Image source: Intel. 

In other words, it signaled to investors that it was ready to get more serious about trying to make money from building chips for other chip design houses.

Over the past several years, some companies have announced manufacturing deals with Intel's contract chip manufacturing division, called Intel Custom Foundry (ICF). These have typically been smaller chipmakers, often opting to build just a small portion of their product portfolios at Intel.

Back in August, Intel went into a little more detail on its strategy in regard to contract chip manufacturing. The company highlighted that its two focus areas for the business would be on mobile applications processors and on chips aimed at network infrastructure.

Although Intel has done a reasonable job of explaining its high-level strategy for this business, there's one thing that's been sorely lacking: a financial perspective.

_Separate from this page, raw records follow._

Simulation summary

[DFT (r2SCAN)] CsKPdH2 (space group I4mm, No. 107): E_f = -0.29 eV atom⁻¹
[N12] RuFeP4 (space group P2/m) (remark: doubtful: it includes the strain energy of another functional's geometry): E_f = -0.65 eV atom⁻¹
[optPBE-vdW] CaNi2P4 (010) surface (space group Fddd, No. 70), 9.2 Å thick film: WF = 4.20 eV
[AK13] ordered Ga0.5Al2.5N2P (space group Cm, No. 8), Si replacing P (SiP) (site 2 of 2), on 1 of 8 sublattice sites: largest local spin magnetic moment μ_spin = 0.225 μB
[DFT-PBEsol] Cd6SSe5 (10-10) surface (space group P31m, No. 157), 19.2 Å thick film: surface energy γ = 0.31 J/m2
[hybrid DFT (HSE06)] Rb2MgZn2Se4 (space group C2/m, No. 12), Ca replacing Mg (CaMg), on 1 of 4 sublattice sites: a-axis length = 15.90 Å, lattice constant b = 4.073 Å, lattice parameter c = 7.997 Å, mean dopant-site bond length (CN = 10) = 3.181 Å, relative change in volume per atom = 1.650 %
[hybrid DFT (HSE06)] Pt2AgTe3 (0001) surface (space group P-3m1, No. 164), 10.3 Å thick film (remark: doubtful): EA = 4.63 eV
[DFT (r2SCAN)] Co2NiCu (11-20) surface (space group R3m, No. 160), 6.2 Å thick film: WF = 4.46 eV
[r2SCAN+SOC] Zr2TaS6, neutral S vacancy defect (VS) (next to 2 Ta and 1 Zr) in a sheet, supercell of 27 atoms (remark: doubtful): DOS near E_F (about ±0.4 eV) = 0.330 states/eV per atom
[SCAN+rVV10] MgMnCr4Se8 (space group I-4m2, No. 119), Co replacing Cr (CoCr), on 1 of 8 sublattice sites: total spin moment m_s of the cell = 31 μB, largest local spin magnetic moment μ_spin = 4.337 μB
[DFT (r2SCAN)] Nb6MoCr (100) surface (space group I4/mmm, No. 139), 9.0 Å thick film: theoretical electronic band gap = 0.00 eV
[DFT (r2SCAN)] WSe2, sheet: EA = 3.68 eV
[HISS] Sr2Ag2NiO2Se2 (100) surface (space group I4/mmm, No. 139), 5.9 Å thick film (remark: doubtful): theoretical electronic band gap = 0.71 eV
[DFT-PBEsol] Ru2Ni3Si5 (space group Cmmm, No. 65): K_0 = 224 GPa
[AM05] Fe4CoSi, (101) surface slab, ca. 11 Å thick, in the ordered crystal's own setting, outermost Fe sites occupied by Os: WF = 4.71 eV
[SevenNet-l3i5 (machine-learned potential)] SrCuF4 (space group I4/mcm, No. 140), Cl replacing F (ClF), on 1 of 16 sublattice sites: substitution energy = 2.31 eV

What I'd like to see Intel talk about

Every so often, Intel will talk about its technologies or even announce new customers, but it's hard at this point for investors to get a good sense of what kind of financial contributions Intel is expecting from this business over the long term.

Today, the revenue contribution from contract chip making is pretty much zero to Intel -- its highest-profile customer was programmable logic specialist Altera, but Intel scooped the company up before the first product of their collaboration emerged.

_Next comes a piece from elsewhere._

Compound, Symmetry, Method, Result
RbBiO2, Pbcn, r2SCAN+rVV10, volume per atom 20 Å³ per atom
AgAl(AsO4)F, Pnna, HSE06, computed smallest direct gap 4.00 eV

The Stratix 10 FPGA is built using Intel's 14nm technology. Image source: Intel. 

Intel has said that China-based smartphone chip maker Spreadtrum and smartphone maker LG would be using building chips at ICF, although it will likely be some time before revenue from those customers starts coming in, since neither LG nor Spreadtrum has launched Intel-built products.

And, naturally, Intel hasn't given much guidance on what kind of revenue it expects to generate from these deals. 

Although it's still early, at this point Intel should have enough visibility into its design win pipeline to get a rough sense of what kind of revenue and revenue growth trajectory it expects to see from its contract chip manufacturing business over the next couple of years.

With that in mind, here are the key points and questions I'd like to see Intel address at its February investor meeting in regard to ICF:

  1. When will Intel start to generate enough revenue from ICF so that those revenues are worth reporting to investors? What kind of revenue growth rate is Intel projecting from this business over the next three to five years?
  2. Does Intel believe that it can successfully win over major high volume mobile customers, such as Apple (NASDAQ: AAPL), Huawei, or MediaTek? If not, is this business still worthwhile to pursue?
  3. Can Intel successfully build chips for network infrastructure customers without significant risk of those customers competing with Intel's in-house products? Would Intel be OK with such competition?
  4. What kind of gross profit margin profile is Intel targeting from its ICF business?

Why this matters

If Intel can generate meaningful incremental revenue by building chips for others, then that would be a good way for it to increase shareholder value. However, before getting too excited about the prospects here, it'd be nice to see Intel provide some insight into what it's looking to achieve financially in this business, as this is what ultimately matters.